Multiple issues with character based annotation

Glad to see there is character based options now, the --hightlight-chars for ner.manual.
However I encountered issues during annotation and training.

  1. During annotation, if I select across an entire word, but without selecting the trailing space, it appears to have selected the word on the UI. However when releasing mouse the last character is not selected.

  2. During annotation, if I wish to select something that starts from the very first character, I sometimes do a backward selection (from the end of span) because it's faster and do not need to do a pixel perfect selection. However if I move beyond the first character and out of the drop shadowed part of the annotation UI then release the mouse, it does not register as a mouse release.

  3. During annotation if I first select 1 character, and without releasing mouse I reverse that selection, now releasing mouse can cause a zero character selection. It cause a permanent bug during this session as there is no way to cancel or deselect that annotation without restart.

  4. There is no hightlight-chars for ner.teach or ner.correct. Can this be added to the standard recipes so I can train character based model with active learning?

I'm on Prodigy nightly v1.11.0a10, macOS ARM wheel, with Firefox 91.0b3.

Thanks for the report!

I'll look into that! I remember there being some inconsistencies between how Chrome and Firefox handle highlighting with trailing whitespace, but from what I remember, Firefox was actually most consistent here. Does this only occur with characters that are followed by actual whitespace?

Do you have an example text that shows the problem? I've been trying to reproduce this but I can't seem to make the UI produce this type ouf output or zero-length spans :thinking:

That's going to be tricky to work around and I don't have a perfect solution for this at the moment. One idea could be to add some spacing around the main text container (.prodigy-spans) to give you more space for your cursor. You could also try this out by using global_css and adding some padding on the left.

That's definitely a bug, thanks! Zero-character spans shouldn't be valid, so we'll fix this to prevent them from being locked in.

This wouldn't really work. If you're training a model that predicts token-based tags, e.g. a named entity recognizer, the spans you provide need to map to valid tokens. So it doesn't really make sense to annotate characters here because you'll very easily end up with spans that the model can't learn from.

Now you said that, I was hard to reproduce that either... until I found a way.
It seems to related to whitespace. If you select the word + whitespace, then reverse the whitespace selection to only select the word, releasing mouse will also deselect last character.

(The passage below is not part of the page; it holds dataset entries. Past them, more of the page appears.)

Relaxed point defects in Nb2B3 (Cmcm)

Each is one defect in a periodic cell, named by the atoms that it adds and removes. Nearby atoms may have rearranged, and its site needn't be the most stable one. Unless it was free, the lattice is the bulk crystal's, which may come from another functional.

Al in place of one B atom (AlB53Nb36), relaxed in r2SCAN:
90
Lattice="0 0 9.3836 4.9624 -9.7438 0 19.8497 -19.4876 0" pbc="T T T"
B 23.154 -26.014 0.782
Nb 19.85 -23.336 0.782
B 18.177 -21.722 0.782
B 18.194 -19.927 0.782
Nb 16.563 -18.176 0.782
Al 14.887 -16.145 0.782
Nb 11.578 -13.686 0.782
B 9.925 -11.995 0.782
B 6.618 -10.183 0.782
B 9.925 -10.192 0.782
Nb 4.962 -8.396 0.782
Nb 8.249 -8.432 0.782
B 6.62 -6.526 0.782
Nb 3.309 -3.942 0.782
B 1.672 -2.235 0.782
B 23.164 -26.983 2.349
B 9.925 -12.959 2.348
B 6.611 -7.495 2.349
Nb 4.962 -5.797 2.35
Nb 21.581 -25.253 2.423
B 18.189 -22.693 2.351
Nb 16.537 -20.834 2.352
Nb 19.85 -20.82 2.351
B 14.887 -19.056 2.363
B 18.2 -19.043 2.352
Nb 13.156 -15.509 2.423
Nb 8.275 -11.09 2.352
B 6.612 -9.299 2.352
B 1.661 -3.205 2.351
B 14.887 -17.297 2.472
B 23.182 -26.032 3.925
Nb 19.85 -23.43 3.909
B 18.193 -21.74 3.912
B 18.199 -19.939 3.911
Nb 16.555 -18.152 3.924
B 14.887 -16.272 3.935
Nb 11.577 -13.692 3.914
B 9.925 -11.998 3.913
B 6.613 -10.195 3.911
B 9.925 -10.201 3.918
Nb 4.962 -8.41 3.912
Nb 8.257 -8.409 3.924
B 6.593 -6.544 3.925
Nb 3.31 -3.948 3.914
B 1.656 -2.253 3.912
B 23.168 -26.989 5.474
Nb 21.514 -25.289 5.474
B 18.196 -22.705 5.474
Nb 16.545 -20.835 5.474
Nb 19.85 -20.837 5.474
B 18.207 -19.053 5.474
B 14.887 -19.045 5.474
B 14.887 -17.235 5.474
Nb 13.223 -15.545 5.474
B 9.925 -12.961 5.474
Nb 8.267 -11.091 5.474
B 6.605 -9.309 5.474
B 6.606 -7.501 5.474
Nb 4.962 -5.796 5.474
B 1.654 -3.217 5.474
B 23.182 -26.032 7.022
Nb 19.85 -23.43 7.039
B 18.193 -21.74 7.036
B 18.199 -19.939 7.036
Nb 16.555 -18.152 7.024
B 14.887 -16.272 7.013
Nb 11.577 -13.692 7.033
B 9.925 -11.998 7.034
B 6.613 -10.195 7.036
B 9.925 -10.201 7.03
Nb 4.962 -8.41 7.035
Nb 8.257 -8.409 7.024
B 6.593 -6.544 7.022
Nb 3.31 -3.948 7.033
B 1.656 -2.253 7.036
Nb 21.581 -25.253 8.524
B 14.887 -17.297 8.475
Nb 13.156 -15.509 8.524
B 23.164 -26.983 8.598
B 18.189 -22.693 8.597
Nb 16.537 -20.834 8.596
Nb 19.85 -20.82 8.597
B 14.887 -19.056 8.584
B 18.2 -19.043 8.596
B 9.925 -12.959 8.599
Nb 8.275 -11.09 8.596
B 6.612 -9.299 8.596
B 6.611 -7.495 8.598
Nb 4.962 -5.797 8.598
B 1.661 -3.205 8.597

It doesn't happen on Safari 15, so it's probably browser related.

Zero-length spans seems to be reproducable with directly selecting whitespace. But I'm also be able to reproduce it in the middle of a word without whitespace, it's just harder to trigger. Maybe try different way / speed to select. Doesn't seem to be related to text content though.

So the NER can not learn at character level? I was wishing it could learn segmentation as well. If that's the case I wonder what's hightlight-chars' actual use case?

Thanks, this is very helpful! I'll play with this in different browsers and see if I can reproduce it :+1:

NER models typically predict token-based tags. What those tokens are may differ – sometimes it's linguistically-motivated tokens (what you normally think of as a "word"), sometimes its word chunks like word piece tokens used by transformer models that are segmented based on what's most efficient to embed. But you usually want to work with at least some type of token definition, which also makes it easier to use pretrained embeddings. That said, in some languages that that don't really have the same concept of word = whitespace-delimited chunk (e.g. Chinese), it can make sense to work at the character level instead.

The character-based highlighting mostly exists because there are some use cases, where you might want to highlight individual characters (e.g. specific character-based implementations or very different types of models that predict characters or segmentation). But it's not usually something we recommend if you're training a token-based model because you'll easily end up with annotations of spans that don't map to actual tokens and can't be predicted or embedded.